The GC will invoke all registered callbacks during the mark phase, allowing each subsystem to mark the Values it's responsible for.

Coding Standards for GC Safety

Never declare local Values inside loops

Calling GC_PROTECT inside a loop causes the shadow stack to grow unboundedly, eventually causing overflow or memory exhaustion.
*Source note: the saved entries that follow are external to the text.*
ZrZn (space group P4/mmm) was studied in DFT (LDA), where its formation energy per atom equals -0.31 eV per atom.
BSiPN4 (space group R3) (+3% biaxial strain in the (10-10) plane) was studied in sX-LDA, where its calculated bandgap equals 5.03 eV.
Within DFT-r2SCAN, orthorhombic Ga3AlAs2Sb2 (space group Pmm2) (-0.8% biaxial strain in the (100) plane) is found to have an elastic strain energy of 1.417 meV atom⁻¹ and a mean in-plane stress σ∥ (positive = tensile) of -1.109 GPa.
Within r2SCAN+rVV10, CaIn2Cl4 (space group C2/m) is found to have a formation energy per atom of -1.75 eV per atom.
tetragonal Sc7InN8 (space group P4/mmm) was studied in PET-OMAD-S (machine-learned potential), where its bulk modulus equals 195 GPa.
Within HISS, orthorhombic In6AlAsSb6 (space group Imm2) is found to have a calculated bandgap of 0.72 eV.
Within DFT (LDA), orthorhombic Ga3NP2 (space group Imm2) is found to have a calculated bandgap of 0.26 eV.
orthorhombic Sr2PdPtAg2Ge4 (space group C222) was studied in MACE-MPA-0 (machine-learned potential), where its cell volume per atom equals 21.1 A^3/atom.
L11 PtCu (space group R-3m) (+4.5% biaxial strain in the (11-20) plane) was studied in optB88-vdW, where its lowest ω_opt(Γ) (< 0 if imaginary) equals 75.65 cm-1.
tetragonal SrAu2Al2 (space group I4/mmm) was studied in DFT-PBEsol, where its cell volume per atom equals 21.0 A^3/atom.
Within DFT-r2SCAN, Sc2RhSn (space group P4/mmm) is found to have a formation energy per atom of -0.82 eV per atom.
Within DFT-HSE06, monoclinic CsRb3Tl2Ag2Te4 (space group Pm) (on the lattice of CsRb3Tl2In2Te4) is found to have a lowest ω_opt(Γ) (< 0 if imaginary) of 14.46 cm-1.
Co4CuAgAl2 (space group Cmmm) was studied in DFT-PBEsol, where its net magnetization equals 0.52 Bohr magnetons per atom.
Within DFT-r2SCAN, trigonal CsKSeS (space group P3m1) is found to have an electron band mass of 0.45 m0.
Within DFT (LDA), monoclinic Mg2HgZnTe3Se (space group Pm) is found to have a bulk modulus of 46 GPa.
Mo (space group Im-3m) (+1.5% uniaxial strain along [001]) was studied in LAK, where its electronic DOS in a window of about ±0.2 eV centered on the Fermi energy equals 0.545 states/eV per atom, its average band velocity magnitude at EF equals 8.072 10⁵ m/s, its polarization-averaged intraband plasma energy equals 7.985 eV, its in-plane Drude plasma frequency equals 8.001 eV, its bare c-axis plasma frequency ωp,c equals 7.952 eV and its orientation-averaged ρλ product equals 7.009 10⁻¹⁶ Ω m². In the lab, Mo (Im-3m) shows a product of resistivity and mean free path of 6.2 10⁻¹⁶ Ω m² (film, 295 K, by Fuchs' model, Fuchs-Sondheimer fit of resistivity against thickness). In the lab, unstrained Mo (Im-3m) shows a plasma energy of 7.46 eV (by Drude fit to optical constants), a plasma energy of 7.5 eV and a plasma energy of 7.2 eV (295 K, Drude fit).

// WRONG - shadow stack grows with each iteration
for (int i = 0; i < 1000; i++) {
    Value temp = make_string("hello");  // GC_PROTECT called each iteration!
    GC_PROTECT(&temp);
    // ...
}

// CORRECT - declare outside loop, reuse inside
GC_LOCALS(temp);
for (int i = 0; i < 1000; i++) {
    temp = make_string("hello");  // Reuses the same protected slot
    // ...
}

Single return point

To ensure GC_POP_SCOPE() is always called, use a single return point at the end of functions:

// WRONG - early return skips GC_POP_SCOPE
Value risky_function(int x) {
    GC_PUSH_SCOPE();
    GC_LOCALS(result);

    if (x < 0) {
        return val_null;  // GC_POP_SCOPE not called!
    }

    result = make_string("ok");
    GC_POP_SCOPE();
    return result;
}

// CORRECT - single return point
Value safe_function(int x) {
    GC_PUSH_SCOPE();
    GC_LOCALS(result);

    if (x < 0) {
        result = val_null;
    } else {
        result = make_string("ok");
    }

    GC_POP_SCOPE();
    return result;
}

Memory Management Details

  • Allocation: Objects are allocated from a managed heap
  • Collection: Triggered automatically when memory threshold is exceeded
  • Mark Phase: All objects reachable from protected variables are marked
  • Sweep Phase: Unmarked objects are freed
  • Threshold: Dynamically adjusted based on collection effectiveness

Common Mistakes

1. Forgetting gc_init()

// WRONG - will crash with assertion
int main() {
    GC_PUSH_SCOPE();  // Assertion failure!
    // ...
}

// CORRECT
int main() {
    gc_init();        // Initialize first
    GC_PUSH_SCOPE();
    // ...
}

2. Not protecting local variables

// WRONG - variables may be garbage collected
void bad_function() {
    GC_PUSH_SCOPE();
    Value str = make_string("test");  // Not protected!
    // str might be freed during allocation
    GC_POP_SCOPE();
}

// CORRECT
void good_function() {
    GC_PUSH_SCOPE();
    GC_LOCALS(str);
    str = make_string("test");  // Protected
    GC_POP_SCOPE();
}

3. Missing scope management

// WRONG - no scope management
Value risky_function() {
    Value result = make_string("hello");
    return result;  // result might be garbage collected!
}

// CORRECT
Value safe_function() {
    GC_PUSH_SCOPE();
    GC_LOCALS(result);
    result = make_string("hello");
    GC_POP_SCOPE();
    return result;  // Safe to return
}

Debugging Tips

Enable GC Debug Mode

Add -DGC_DEBUG to your compile flags to see GC activity, and also cause freed blocks to be overwritten with 0xDEADBEEF:

gcc -DGC_DEBUG -o myprogram myprogram.c gc.c unicodeUtil.c nanbox_strings.c

Enable Aggressive Collection

Add -DGC_AGGRESSIVE to force collection on every allocation (for testing):

gcc -DGC_AGGRESSIVE -o myprogram myprogram.c gc.c unicodeUtil.c nanbox_strings.c

This helps catch GC-related bugs by making them occur more frequently and predictably.